How to Run Uphill: Proper Form and Pacing Tips

Running uphill efficiently comes down to a few adjustable elements: your posture, where your feet land, how you use your arms, and how you manage your effort. Get these right and hills feel noticeably easier, not because the work disappears, but because you stop fighting the slope with wasted energy.

Lean From Your Ankles, Not Your Waist

The most common mistake on hills is bending at the waist. This compresses your diaphragm, restricts your breathing, and shifts your weight behind your feet. Instead, lean your entire body slightly forward from the ankles, as if you’re falling into the hill. Your head, shoulders, hips, and ankles should form a roughly straight line. Think of tilting a plank forward rather than folding in the middle. The steeper the hill, the more pronounced this lean becomes, but only slightly. You don’t need to exaggerate it.

Keep your gaze about 10 to 15 feet ahead on the ground rather than staring up at the top of the climb. Looking up pulls your chin and chest upward, which breaks that straight-line posture and tightens your neck and shoulders.

Shorten Your Stride and Increase Turnover

Your body naturally adjusts stride mechanics on inclines, and you should let it. On a 7% grade (a moderate hill), stride length drops by roughly 4% and the time you spend in the air between steps decreases by nearly 14%. You spend more of each stride cycle with your foot on the ground. This is biomechanically efficient on a slope, so don’t fight it by trying to maintain your flat-ground stride.

▶ **Your goal**
List the four adjustable elements that, according to the opening paragraph of the text on running uphill, efficient uphill running comes down to.

▶ **Provided data**
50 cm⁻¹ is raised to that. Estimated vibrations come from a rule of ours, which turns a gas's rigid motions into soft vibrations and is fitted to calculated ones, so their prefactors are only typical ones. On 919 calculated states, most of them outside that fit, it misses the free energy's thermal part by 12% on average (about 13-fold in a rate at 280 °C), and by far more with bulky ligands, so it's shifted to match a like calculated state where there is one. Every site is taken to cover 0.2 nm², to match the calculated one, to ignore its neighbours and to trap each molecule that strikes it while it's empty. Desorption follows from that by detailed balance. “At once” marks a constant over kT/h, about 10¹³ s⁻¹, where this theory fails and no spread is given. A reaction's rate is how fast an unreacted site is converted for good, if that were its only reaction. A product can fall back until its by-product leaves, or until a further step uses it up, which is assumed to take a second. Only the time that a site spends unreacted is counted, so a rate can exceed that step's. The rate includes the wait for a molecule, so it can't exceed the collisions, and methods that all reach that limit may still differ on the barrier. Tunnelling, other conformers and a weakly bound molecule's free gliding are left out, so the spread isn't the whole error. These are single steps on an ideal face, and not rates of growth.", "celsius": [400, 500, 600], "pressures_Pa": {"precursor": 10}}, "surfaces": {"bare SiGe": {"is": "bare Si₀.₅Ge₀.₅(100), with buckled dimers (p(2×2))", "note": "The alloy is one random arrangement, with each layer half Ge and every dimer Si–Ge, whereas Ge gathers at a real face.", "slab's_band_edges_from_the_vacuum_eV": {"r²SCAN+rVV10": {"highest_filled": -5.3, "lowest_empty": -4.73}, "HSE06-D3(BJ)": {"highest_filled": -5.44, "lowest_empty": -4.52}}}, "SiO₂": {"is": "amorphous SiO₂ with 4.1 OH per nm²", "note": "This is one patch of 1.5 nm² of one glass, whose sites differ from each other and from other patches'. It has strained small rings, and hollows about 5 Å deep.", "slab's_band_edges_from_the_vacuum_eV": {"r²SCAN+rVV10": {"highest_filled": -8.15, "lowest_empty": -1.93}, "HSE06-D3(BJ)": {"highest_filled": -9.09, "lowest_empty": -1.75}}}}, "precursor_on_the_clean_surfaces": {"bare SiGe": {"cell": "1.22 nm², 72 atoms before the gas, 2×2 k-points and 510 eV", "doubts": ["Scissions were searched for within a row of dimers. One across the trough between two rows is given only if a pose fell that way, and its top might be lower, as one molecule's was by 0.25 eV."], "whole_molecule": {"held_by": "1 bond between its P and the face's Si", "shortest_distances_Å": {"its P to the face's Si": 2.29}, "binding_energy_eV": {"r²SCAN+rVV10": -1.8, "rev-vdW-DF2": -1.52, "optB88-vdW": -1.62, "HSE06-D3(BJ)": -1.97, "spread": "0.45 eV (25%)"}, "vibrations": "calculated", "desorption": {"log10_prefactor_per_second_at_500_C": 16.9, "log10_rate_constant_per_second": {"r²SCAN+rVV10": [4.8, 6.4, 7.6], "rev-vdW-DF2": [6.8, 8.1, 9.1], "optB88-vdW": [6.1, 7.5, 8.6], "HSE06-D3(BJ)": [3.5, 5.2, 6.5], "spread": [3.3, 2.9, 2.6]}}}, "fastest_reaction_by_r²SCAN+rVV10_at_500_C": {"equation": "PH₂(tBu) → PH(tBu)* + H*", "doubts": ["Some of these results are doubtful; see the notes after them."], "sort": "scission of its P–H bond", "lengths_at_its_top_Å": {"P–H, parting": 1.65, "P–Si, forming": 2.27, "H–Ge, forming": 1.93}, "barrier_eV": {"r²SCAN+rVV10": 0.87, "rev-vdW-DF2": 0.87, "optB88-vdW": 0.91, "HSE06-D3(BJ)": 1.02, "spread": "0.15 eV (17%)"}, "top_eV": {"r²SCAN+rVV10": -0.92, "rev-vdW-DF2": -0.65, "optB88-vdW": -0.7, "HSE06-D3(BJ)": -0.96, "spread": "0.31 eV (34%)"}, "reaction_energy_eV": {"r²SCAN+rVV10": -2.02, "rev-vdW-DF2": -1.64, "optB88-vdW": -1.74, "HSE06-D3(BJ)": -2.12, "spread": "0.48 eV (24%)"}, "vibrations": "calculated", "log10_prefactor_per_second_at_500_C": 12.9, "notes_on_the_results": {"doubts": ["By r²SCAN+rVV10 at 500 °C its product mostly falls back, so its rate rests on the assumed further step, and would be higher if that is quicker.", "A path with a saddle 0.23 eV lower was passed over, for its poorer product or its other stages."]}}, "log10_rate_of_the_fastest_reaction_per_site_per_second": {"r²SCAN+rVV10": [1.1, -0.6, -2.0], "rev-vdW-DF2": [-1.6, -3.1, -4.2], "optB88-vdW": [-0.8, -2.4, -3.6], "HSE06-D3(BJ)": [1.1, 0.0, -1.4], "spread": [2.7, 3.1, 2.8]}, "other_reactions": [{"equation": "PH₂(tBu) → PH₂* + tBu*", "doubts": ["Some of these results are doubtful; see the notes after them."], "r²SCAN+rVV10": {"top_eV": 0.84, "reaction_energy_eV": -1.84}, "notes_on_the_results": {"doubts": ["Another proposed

▶ **Answer space**
- Your posture
- Where your feet land
- How you use your arms
- How you manage your effort